Here's an example of a comparison routine that sorts in numeric order:

sub by_number {
 if ($a < $b) {
 return -1;
}
elsif ($a == $b) {
 return 0;
}
elsif ($a > $b) {
 return 1;
}
}

Notice the name by_number. There's nothing special about the name of this subroutine, but you'll see why we like names that start with by_ in a minute.

Let's look through this routine. If the value of $a is less than (numerically in this case) the value of $b, we return a -1 value. If the values are numerically equal, we get back a zero, and otherwise a . So, according to our specification for a sort comparison routine, this should work.

How do we use it? Let's try sorting the following list:

@somelist = (1,2,4,8,16,32,64,128,256);

If we use the ordinary sort without any adornment on the list, we get the numbers sorted as if they were strings, and in their ASCII order, like so:

@wronglist = sort @somelist; # @wronglist is now (1,128,16,2,256,32,4,64,8)

Certainly not very numeric. Well, let's give sort our newly defined comparison routine. The name of the comparison routine goes immediately following the sort keyword, like so:

@rightlist = sort by_number @wronglist; # @rightlist is now (1,2,4,8,16,32,64,128,256)

This does the trick. Note that you can read the sort with its companion sort routine in a human-like fashion: "sort by number." That's why I named the subroutine with a by_ prefix.

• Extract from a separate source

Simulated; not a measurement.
{"formula": "NiFeGaO4", "space_group": "Imma", "property": "phonon spectrum", "method": {"name": "harmonic phonons by finite displacements in r²SCAN+U", "program": "The DFT code for the forces and phonopy 4.13 for the interpolation, with our own scripts for the force constants and sums", "known_error": "In our tests of r²SCAN on magnetic insulators, mostly with a U, the highest optical frequency at Γ, without any longitudinal shift, was typically 1% from the measured one and at worst 35% (17 crystals), and the entropy, which lacks the spins' part, up to 22% too low (4)."}, "notes": ["The force constants are from frozen waves at 5 distinct wavevectors, on a superlattice that is at least 11 Å across.", "The LO–TO splitting is from Born charges and ε∞ found by perturbation theory with PBEsol+U, on the crystal as relaxed in PBEsol+U, with a U of 3.5 eV on Fe and 6.2 eV on Ni, so the longitudinal modes and the highest frequency are less sure than the rest.", "The sums over the modes are given whether or not the crystal survives to each temperature, and leave out anharmonicity, thermal expansion and the spins' part.", "The forces are those of its calculated ferrimagnetic order at 0 K.", "An instability between the calculated wavevectors could be missed, as could a weak one to a uniform strain.", "The Debye temperature is that of a Debye spectrum with the same mean frequency, and can lie far from the usual one, which rests on the sound waves.", "The dispersion's lines are in the reciprocal axes of the conventional cell, and run from Γ up to the wave that doubles the primitive cell. A point with * is interpolated, which is least sure for the lowest branches, and can make a real mode imaginary. At ζ = 0 the longitudinal modes have their shift for that direction.", "Wavevectors q are in the reciprocal axes of the conventional cell.", "The remaining notes are on the crystal's structure and ground state.", "In our tests on oxides, the gap in r²SCAN with a U missed measured ones by 0.5 eV on average, and was about as often too wide as too narrow.", "r²SCAN+U can choose the wrong magnetic order, or give one to a crystal that really has none."], "values": {"has_imaginary_modes": false, "highest_frequency_cm-1": 717, "optical_frequencies_at_gamma_cm-1": [149, 151, 160, 187, 197, 198, 210, 219, 219, 230, 233, 324, 329, 333, 338, 343, 343, 344, 352, 368, 380, 386, 395, 407, 415, 437, 453, 485, 501, 510, 514, 524, 551, 562, 579, 587, 611, 697, 715], "frequencies_at_zone_boundary_cm-1": {"q = (1/2, 0, 1/2)": [98, 101, 137, 141, 144, 177, 194, 197, 198, 213, 233, 249, 259, 270, 275, 307, 318, 336, 344, 347, 368, 376, 384, 386, 391, 401, 422, 426, 454, 488, 494, 496, 505, 506, 538, 561, 582, 609, 627, 628, 702, 715], "q = (0, 1/2, 1/2)": [103, 108, 121, 126, 149, 185, 194, 194, 219, 232, 236, 251, 254, 265, 279, 306, 307, 328, 340, 342, 370, 372, 388, 390, 402, 415, 418, 448, 450, 457, 481, 490, 498, 522, 535, 540, 564, 582, 653, 664, 698, 714], "q = (0, 0, 1)": [128, 130, 135, 145, 175, 184, 194, 201, 220, 220, 229, 244, 245, 257, 298, 303, 303, 310, 333, 338, 366, 378, 399, 409, 413, 419, 425, 444, 470, 474, 480, 487, 505, 506, 516, 532, 577, 609, 652, 659, 690, 706], "q = (1/2, 1/2, 0)": [133, 133, 135, 135, 190, 190, 202, 202, 206, 206, 235, 235, 246, 246, 299, 299, 308, 308, 344, 344, 376, 376, 398, 398, 408, 408, 446, 446, 474, 474, 482, 482, 502, 502, 540, 540, 570, 570, 666, 666, 694, 694]}, "dispersion_cm-1": {"(ζ, 0, 0)": {"ζ = 0": [0, 0, 0, 149, 151, 164, 187, 197, 203, 210, 219, 219, 230, 233, 324, 329, 333, 338, 343, 344, 345, 352, 368, 386, 395, 407, 413, 437, 446, 453, 485, 501, 510, 514, 551, 562, 579, 587, 611, 659, 697, 715], "ζ = 1/2*": [91, 116, 155, 156, 162, 167, 183, 184, 193, 209, 220, 238, 256, 280, 303, 306, 306, 338, 342, 359, 364, 369, 377, 382, 399, 407, 428, 431, 464, 466, 497, 501, 503, 505, 547, 554, 582, 605, 608, 665, 687, 712], "ζ = 1": [128, 130, 135, 145, 175, 184, 194, 201, 220, 220, 229, 244, 245, 257, 298, 303, 303, 310, 333, 338, 366, 378, 399, 409, 413, 419, 425, 444, 470, 474, 480, 487, 505, 506, 516, 532, 577, 609, 652, 659, 690, 706]}, "(0, ζ, 0)": {"ζ = 0": [0, 0, 0, 149, 154, 160, 187, 197, 198, 210, 219, 219, 230, 233, 324, 329, 333, 338, 343, 345, 346, 352, 368, 380, 395, 407, 415, 432, 453, 461, 485, 501, 510, 514, 524, 551, 562, 579, 611, 694, 697, 715], "ζ = 1/2*": [94, 121, 134, 153, 156, 186, 189, 200, 202, 208, 220, 244, 256, 286, 295, 302, 303, 330, 333, 356, 360, 369, 385, 392, 401, 402, 427, 451, 452, 472, 483, 487, 499, 520, 531, 540, 568, 569, 658, 680, 682, 710], "ζ = 1": [128, 130, 135, 145, 175, 184, 194, 201, 220, 220, 229, 244, 245, 257, 298, 303, 303, 310, 333, 338, 366, 378, 399, 409, 413, 419, 425, 444, 470, 474, 480, 487, 505, 506, 516, 532, 577, 609, 652, 659, 690, 706]}, "(0, 0, ζ)": {"ζ = 0": [0, 0, 0, 149, 151, 160, 187, 198, 199, 210, 219, 219, 230, 236, 324, 329, 333, 338, 343, 343, 346, 352, 368, 380, 386, 407, 415, 437, 453, 457, 485, 501, 510, 516, 524, 551, 579, 587, 611, 673, 708, 715], "ζ = 1/2*": [77, 80, 135, 150, 152, 161, 189, 189, 212, 213, 215, 219, 226, 275, 322, 324, 327, 329, 337, 345, 346, 366, 382, 385, 390, 410, 423, 435, 461, 463, 494, 498, 503, 506, 522, 544, 583, 610, 611, 669, 699, 716], "ζ = 1": [128, 130, 135, 145, 175, 184, 194, 201, 220, 220, 229, 244, 245, 257, 298, 303, 303, 310, 333, 338, 366, 378, 399, 409, 413, 419, 425, 444, 470, 474, 480, 487, 505, 506, 516, 532, 577, 609, 652, 659, 690, 706]}}, "density_of_states": {"bin_width_cm-1": 40, "percent_of_modes": [0, 1, 3, 8, 9, 8, 6, 6, 9, 9, 7, 7, 9, 5, 4, 2, 3, 5]}, "mean_frequency_cm-1": 371, "mean_frequency_by_element_cm-1": {"Ni": 248, "Fe": 271, "Ga": 233, "O": 462}, "debye_temperature_of_the_mean_frequency_K": 713, "widest_gap_cm-1": 0, "zero_point_energy_meV_per_atom": 69.1, "vibrational_free_energy_meV_per_atom": {"50 K": 69, "100 K": 68, "200 K": 61, "298 K": 48, "600 K": -30, "1000 K": -189}, "vibrational_entropy_J_per_K_mol_atoms": {"50 K": 0.5, "100 K": 3.0, "200 K": 10.1, "298 K": 16.8, "600 K": 31.7, "1000 K": 43.9}, "isochoric_heat_capacity_J_per_K_mol_atoms": {"50 K": 1.6, "100 K": 6.3, "200 K": 14.5, "298 K": 18.9, "600 K": 23.1, "1000 K": 24.3}, "isochoric_specific_heat_at_298_K_J_per_g_K": 0.532, "mean_on_site_force_constant_N_per_m": {"Ni": 245, "Fe": 304, "Ga": 266, "O": 219}, "rms_displacement_along_one_axis_at_298_K_Å": {"Ni": 0.062, "Fe": 0.061, "Ga": 0.061, "O": 0.069}, "rms_displacement_along_one_axis_at_0_K_Å": {"Ni": 0.037, "Fe": 0.037, "Ga": 0.036, "O": 0.051}, "rms_displacement_by_axis_at_298_K_Å": {"Ni": {"a": 0.061, "b": 0.063, "c": 0.061}, "Fe": {"a": 0.062, "b": 0.062, "c": 0.061}, "Ga": {"a": 0.066, "b": 0.058, "c": 0.061}, "O": {"a": 0.07, "b": 0.068, "c": 0.068}}}, "structure": {"cell": {"a": 5.858, "b": 5.9, "c": 8.32}, "sites": [["Ni", "4c", 0.25, 0.25, 0.25], ["Fe", "4e", 0, 0.25, 0.6309], ["Ga", "4a", 0, 0, 0], ["O", "8h", 0, 0.009, 0.2369], ["O", "8i", 0.231, 0.25, 0.0034]], "relaxed_in": "r²SCAN+U (U = 2.4 eV on Ni and 2.5 eV on Fe)", "starting_structure": "a calculated one from the Materials Project"}, "ground_state": {"method": "r²SCAN+U", "program": "dft", "energy_above_hull_meV_per_atom": 18, "magnetic_order": "ferrimagnetic"}, "notes_on_the_results": {"notes": ["The optical frequencies at Γ are without the shift of the longitudinal modes, which takes none above the highest.", "The zone's boundary is listed only where a wave doubles the cell. The softest mode there has 44% of its kinetic energy on Ga, 23% on O, 17% on Ni and 16% on Fe.", "The spectrum has no gap wider than 6 cm⁻¹."]}, "run_times": {"this_property": ["r²SCAN+U single point (14 atoms, 6×6×6 k-mesh, spin-polarised): 32 s on 4 vCPUs (AMD EPYC).", "r²SCAN+U single point, 64 runs (spin-polarised): from 26 s (14 atoms, 6×6×6 k-mesh) to 2.0 min (28 atoms, 108 k-points) on 16 vCPUs, summing to 57 min.", "PBEsol+U single point, 2 runs (14 atoms, spin-polarised): 6 s (4×4×4 k-mesh) and 22 s (300 k-points) on 4 vCPUs (AMD EPYC).", "PBEsol+U relaxation (14 atoms, 4×4×4 k-mesh, spin-polarised, 5 steps): 15 s on 4 vCPUs (AMD EPYC).", "PBEsol+U single point with band energies (14 atoms, 300 k-points, bands at 94 k-points, spin-polarised): 22 s on 16 vCPUs (Intel Xeon).", "PBEsol+U single point with band energies, 2 runs (14 atoms, 300 k-points, bands at 15 k-points, spin-polarised): 16 to 24 s each on 4 vCPUs (AMD EPYC).", "PBEsol+U DFPT permittivity and Born charges with their ground state (14 atoms, 5×5×5 k-mesh, further k-points of its own for the field's response, spin-polarised): 47 s on 16 vCPUs (Intel Xeon).", "phonopy, phonon spectrum and thermal properties from given force constants (14 atoms): 17 s on 4 vCPUs (Intel Xeon).", "phonopy, phonon density of states from given force constants (14 atoms): 9 s on 4 vCPUs (Intel Xeon).", "phonopy, phonon dispersion from given force constants (14 atoms): 2 s on 4 vCPUs (Intel Xeon).", "Together these used 16 vCPU-hours."]}}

This kind of three-way value of -1, , and +1 on the basis of a numeric comparison occurs often enough in sort routines that Perl has a special operator to do this in one fell swoop. It's often called the spaceship operator, and looks like <=>. Using the spaceship operator, the preceding sort subroutine can be replaced with this:

sub by_number {
 $a <=> $b;
}

Note the spaceship between the two variables. Yes, it is indeed a three-character-long operator. The spaceship returns the same values as the if/elsif chain from the previous definition of this routine. Now this is pretty short, but you can shortcut the sort invocation even further, by replacing the name of the sort routine with the entire sort routine in line, like so:

@rightlist = sort {
 $a <=> $b
}
@wronglist;

There are some who argue that this decreases readability. They are wrong. Others argue that it removes the need to go somewhere else for the definition. Perl doesn't care. Our personal rule is that if it doesn't fit on one line or we have to use it more than once, it goes into a subroutine.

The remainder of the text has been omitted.